Leon Podles Was Right

WASHINGTON (DC)
American Conservative

October 23, 2018

By Rod Drehrer

Without a doubt the most searing document on the Catholic sex abuse scandal I’ve ever read — much more agonizing than this past summer’s Pennsylvania grand jury report, for example — is Leon Podles’s 2008 book Sacrilege, which is out of print and very hard to find now. Here’s a link to Lee’s web page for Sacrilege. Lee is a Catholic, an abuse victim, and a professional investigator who put his skills to work to try to get to the bottom of what happened in the Catholic Church.

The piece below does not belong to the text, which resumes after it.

# A fitted model's guesses for real and hypothetical materials (not first-principles results)

Calculations on melt-quenched amorphous Al₀.₄₅Hf₀.₃₆Y₀.₁₉O₁.₀₆₁N₀.₄₁₃ with ML-r²SCAN+rVV10 (remark: a learned potential made the glass) yield a mass density (ρ) of 6.27 g/cm³.
With ML-r²SCAN with HSE06's shift, we obtain for melt-quenched amorphous (Ta₂O₅)₀.₈₆(Y₂O₃)₀.₁₄ (remark: a learned potential made the glass; this method failed a lab check) an estimated E_g (Tauc) of 4.71 eV.
With ML-DFT (r2SCAN), we obtain for triclinic Cr₆Ga₅Ta₁₀V₃ (space group P1̄) a ΔE_f of -0.10 eV atom⁻¹.
With ML-hybrid DFT (HSE06), we obtain for monoclinic BaO₈PdS₂ (space group C2/m) a high-frequency dielectric constant of 2.69.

I started reading the book in galley form, and couldn’t get past the first couple of chapters. It’s not that it was a bad book — not at all! It’s that the stone-cold realities Lee wrote about — based on police reports, documents, and interviews — were overwhelming to me. Admittedly, I was at a very weak place, having just left the Catholic Church over the scandal. Still, the book was raw. Because Lee is a friend, I knew how much work he had put into it, and how he suffered while writing it.

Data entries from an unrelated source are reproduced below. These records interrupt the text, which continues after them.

Properties predicted by machine learning.

We ran an ML model of a learned potential on melt-quenched amorphous La0.64Si0.19Y0.17O1.16N0.29 and found that its mass density (ρ) is 5.47 g/cm3.
We ran an ML model of a learned potential on melt-quenched amorphous Ge19Ga21Se40Te20 and found that its mass density (ρ) is 4.80 g/cm3.
When melt-quenched amorphous 89SiO2-11SrO (mol%) is calculated with an ML model of a learned potential, the mass density (ρ) is 2.45 g/cm3.
When amorphous Si57La33Ta10 oxynitride with 36% N is calculated with an ML model of a learned potential, the mass density (ρ) is 4.78 g/cm3.
We ran an ML model of a learned potential on melt-quenched amorphous Si0.83Ti0.09Al0.08O1.261N0.466 and found that its mass density (ρ) is 2.58 g/cm3.
When melt-quenched amorphous Ge36Sb15Se35S14 is calculated with an ML model of a learned potential, the mass density (ρ) is 4.58 g/cm3.
When melt-quenched amorphous 96.4SiO2-3.6Sc2O3 (mol%) is calculated with an ML model of a learned potential, the mass density (ρ) is 2.24 g/cm3.
We ran an ML model of a learned potential on amorphous As81Sc16La3 oxynitride with 34% N and found that its mass density (ρ) is 4.22 g/cm3.
We ran an ML model of a learned potential on melt-quenched amorphous Si17Ge8Te75 and found that its mass density (ρ) is 4.84 g/cm3.
When melt-quenched amorphous 54MgO-30SiO2-16TiO2 (mol%) is calculated with an ML model of a learned potential, the mass density (ρ) is 2.98 g/cm3.
When amorphous Si62Mg25Ti13 oxide is calculated with an ML model of a learned potential, the mass density (ρ) is 2.51 g/cm3.
We ran an ML model of a learned potential on melt-quenched amorphous Si0.42Mg0.35Sc0.23O1.06N0.317 and found that its mass density (ρ) is 3.02 g/cm3.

But it was true, and important.

Now, in Touchstone, S.M. Hutchens talks about how Lee Podles has been vindicated by this year’s terrible revelations of abuse and sexual corruption in the Catholic Church. Hutchens recalls a 2008 post from a Catholic site called “Fringe Watcher” that dismisses Podles as a crazy ranter who was aiding and abetting anti-Catholics. In a First Things item in that same year, Richard John Neuhaus said:

Very different is Leon Podles’ Sacrilege: Sexual Abuse in the Catholic Church (Crossland). It is a rambling essay of more than five hundred pages on a potpourri of items picked up from the public media and the blogosphere, including, along with the kitchen sink, stomach-turning details of abuse, mainly with boys, and a scathing, if familiar, indictment from a conservative perspective of liberal depredations that brought things to this sorry pass. Regrettably, the tone is shrill, and even righteous anger does not justify the author’s suspension of caution and charity in attributing motives. Among the repercussions of the crisis is a publishing stream that goes on and on, which is inevitable.

Ah, Neuhaus. He never could bring himself to see clearly what was right in front of his face.